Under the NLD, important Chinese-backed infrastructure projects were moving forward, and the Chinese government had reason to look forward to a fruitful second term in office for the NLD. “We have friendly relations with both the NLD and the military,” Chinese Ambassador Chen Hai said in an interview with local media last month. “The current situation is absolutely not what China wants to see.”

There is little reason to doubt the envoy’s words. Yet long-simmering anti-Chinese suspicions – some stemming from China’s support for the country’s previous military junta, some dating back further – have led many anti-coup protesters to assume that China is supporting the junta. Even though China is yet to expressly throw its support behind the coup government, its silence is widely viewed as complicity.

Last month, protesters gathered outside the Chinese embassy in Yangon, holding signs in English and Chinese with slogans such as “support Myanmar, don’t support dictators” and “stop helping the military coup.” Myanmar social media has also been flooded with posts alleging that China is helping the military junta set up a firewall to prevent protesters from organizing online, or is even infiltrating troops into the country on flights to help defend the junta. On social media yesterday, Myanmar users disseminated unverified rumors that martial law had been implemented at Beijing’s urging, in order to protect factories in Yangon’s industrial zone. (Many on social media are also claiming that the military vandalized the factories in order to smear the anti-coup protest movement.)
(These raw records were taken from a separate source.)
DFT results

With PBE, we obtain for a GaSc2N3(10-10) slab [P-3m1] (8.2 Å thick) an EA of 3.42 eV.
With PBEsol, we obtain for a tungsten-on-niobium substitution (3-fold site) in Ta2NbN3 [P3] (on 1 of 6 sublattice sites) an electronic density of states near the Fermi level (within about 0.4 eV) of 0.155 states/eV per atom.
Calculations on a neutral vacant titanium site in TiIrO4 [Cmmm] (calculated in a cell of 24 atoms) with r2SCAN yield an electronic density of states near the Fermi level (within about 0.4 eV) of 0.506 states/eV per atom.
With MACE-MPA-0 (machine-learned potential), we obtain for the (010) surface of Cd2ZnSTe2 [Imm2] (8.6 Å film) a surface energy σ of 0.19 J m⁻².
With GFN1-xTB (tight binding), we obtain for GeCSi14 [Pm] an incompressibility of 88 GPa.
With PBE+D3(BJ), we obtain for a nanosheet of TiSnSe4 [C2/m] (1-layer slab) a mean nearest-neighbour distance of 2.598 Å, a thickness between the outermost atoms of 3.186 Å, an a-axis lattice constant of 3.592 Å and a unit-cell parameter b of 6.560 Å.
Calculations on FeRu2Co3Ni6 [Cm] with AM05 yield a computed band-gap energy of 0.00 eV.
With HSE03, we obtain for a HfPdSi(001) slab [Pnma] (7.6 Å thick) (remark: doubtful: the step to a band edge, which was taken from another method's bands, may not hold here) a computed band-gap energy of 0.00 eV.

Formula; System; Functional; Remark; Result
α-cristobalite SiO₂(101) with 4.9 Q3 silanols (single Si-OH) per nm²; "reaction O-Si(OEt)3* → O-Si(OH)(OEt)2* + CH2=CH2 (alkene elimination; following O-H* + Si(OEt)4 → O-Si(OEt)3* + EtOH; the grafted Si is bonded to one O of the surface), 1.63 nm² supercell"; ωB97M-V//r2SCAN+rVV10 with a CCSD(T) cluster correction; not checked against measurements; "activation barrier 2.47 eV; reverse barrier (from the adsorbed products) 1.87 eV"
Si(100)-(2×1) with a monolayer of hydrogen (one H on every dimerized Si); reaction Si-H* + AlMe2Cl → Si-AlMeCl* + CH4 (ligand exchange on a hydrogen-ended surface), cell area 1.18 nm²; RPBE//r2SCAN+rVV10; not checked against measurements; "activation barrier (from the adsorbed state) 1.16 eV; transition-state energy (relative to the separated reactants) 1.35 eV; reverse barrier (from the adsorbed products) 1.49 eV; overall barrier (largest rise from any state to a later one, desorption included) 1.35 eV"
Calculated properties

formula & space group & case & theory & remark & result \\
\hline
Sr4Ni3AuIn4 & Pm, no. 6 & - & r²SCAN & - & formation energy from the elements -0.39 eV atom⁻¹ \\
PtPd3Ni4 & I4/mmm & +1.5% biaxial strain in the (001) plane & EAM (force field) & - & atomic volume 13.0 Å³/atom \\
LaPtSn & F-43m, no. 216 & - & r²SCAN+SOC & - & N(E) within ~0.2 eV of EF 1.730 states/eV per atom \\
Y5Pb2O12 & C2/m, no. 12 & - & BEEF-vdW & - & calculated bandgap energy 0.00 eV \\
TiTaIrNi5 & Pmm2 & -1% biaxial strain in the (010) plane & r²SCAN & doubtful: the average over energy may be far from the value at the Fermi level itself, and can even change the other way & N(E) within ~0.2 eV of EF 0.300 states/eV per atom \\
CH6N4O4 & P21/c & at 2 GPa & r²SCAN+D3(BJ) & doubtful & harmonic mean of the directional hole effective masses 2.164 mₑ \\
PtCuO2 & P2/m, no. 10 & on the lattice of PtAgO2 & HSE & - & calculated lowest direct bandgap 1.424 eV \\
Fe9Al2Si & P-3m1, no. 164 & - & r²SCAN & - & elastic stiffness constant C13 76.37 GPa; elastic stiffness constant C33 339.8 GPa; elastic stiffness constant C44 60.89 GPa; largest atomic spin magnetic moment 2.587 Bohr magnetons; Hill-averaged Poisson ratio 0.312; longitudinal wave speed cL in a polycrystal 6.234 km/s \\
Ru4PtCu3Al8 & Amm2, no. 38 & - & r²SCAN & - & N(E) within ~0.4 eV of EF 0.290 states/eV per atom \\
Au6InSn & Pmmm & - & r²SCAN & - & ρ_calc 15.25 g/cm^3; average nearest-neighbor distance 2.790 Å \\
SnGeSe2 & Pm & +0.75% uniaxial strain along [010] & r²SCAN+rVV10 & doubtful & electron effective mass m* 0.32 mₑ \\
SrCa5Ir2O12 & P1, no. 1 & - & r²SCAN & - & largest atomic spin magnetic moment 1.670 Bohr magnetons \\
Ru2GeSi & P21, no. 4 & +1.2% biaxial strain in the (010) plane & r²SCAN & - & atomic volume 13.9 Å³/atom \\
Bi2Si3O9 & P63/m, no. 176 & - & SevenNet-0+D3(BJ) (machine-learned potential) & - & atomic volume 13.8 Å³/atom \\
Zn8S3O2SeTe2 & Pmm2, no. 25 & - & GGA-PBEsol & - & reflectance (589 nm) 20.52 %; 589 nm refractive index 2.643; optical extinction coefficient at a wavelength of 589 nm 0.172; 193 nm refractive index 1.931; optical extinction coefficient at a wavelength of 193 nm 2.183 \\
C16H11N3 & P-1 & at 2 GPa & HSE06+D3 & - & maximum distance from H to its first-shell neighbors 1.083 Å; volume change -11.56 % \\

Myanmar’s growing anti-China sentiment highlights the double-edged nature of China’s form of silent, supportive engagement. In many parts of the Global South, China’s doctrine of non-interference has given it a strategic advantage over Western governments whose insistence on human rights and good governance reforms is often seen as patronizing and hypocritical.

But in the highly polarized situation inside Myanmar, it is getting harder and harder for China to retain its traditional position of supportive neutrality. Absent an explicit disavowal of support and opposition to junta rule, China will continue to be the subject of suspicion from Myanmar’s people, or worse.

In recent weeks, protesters have even taken to threatening to sabotage the Chinese oil and gas pipelines that bisect Myanmar, pumping crude shipped in from the Middle East and gas from Myanmar’s offshore fields overland to China’s Yunnan province.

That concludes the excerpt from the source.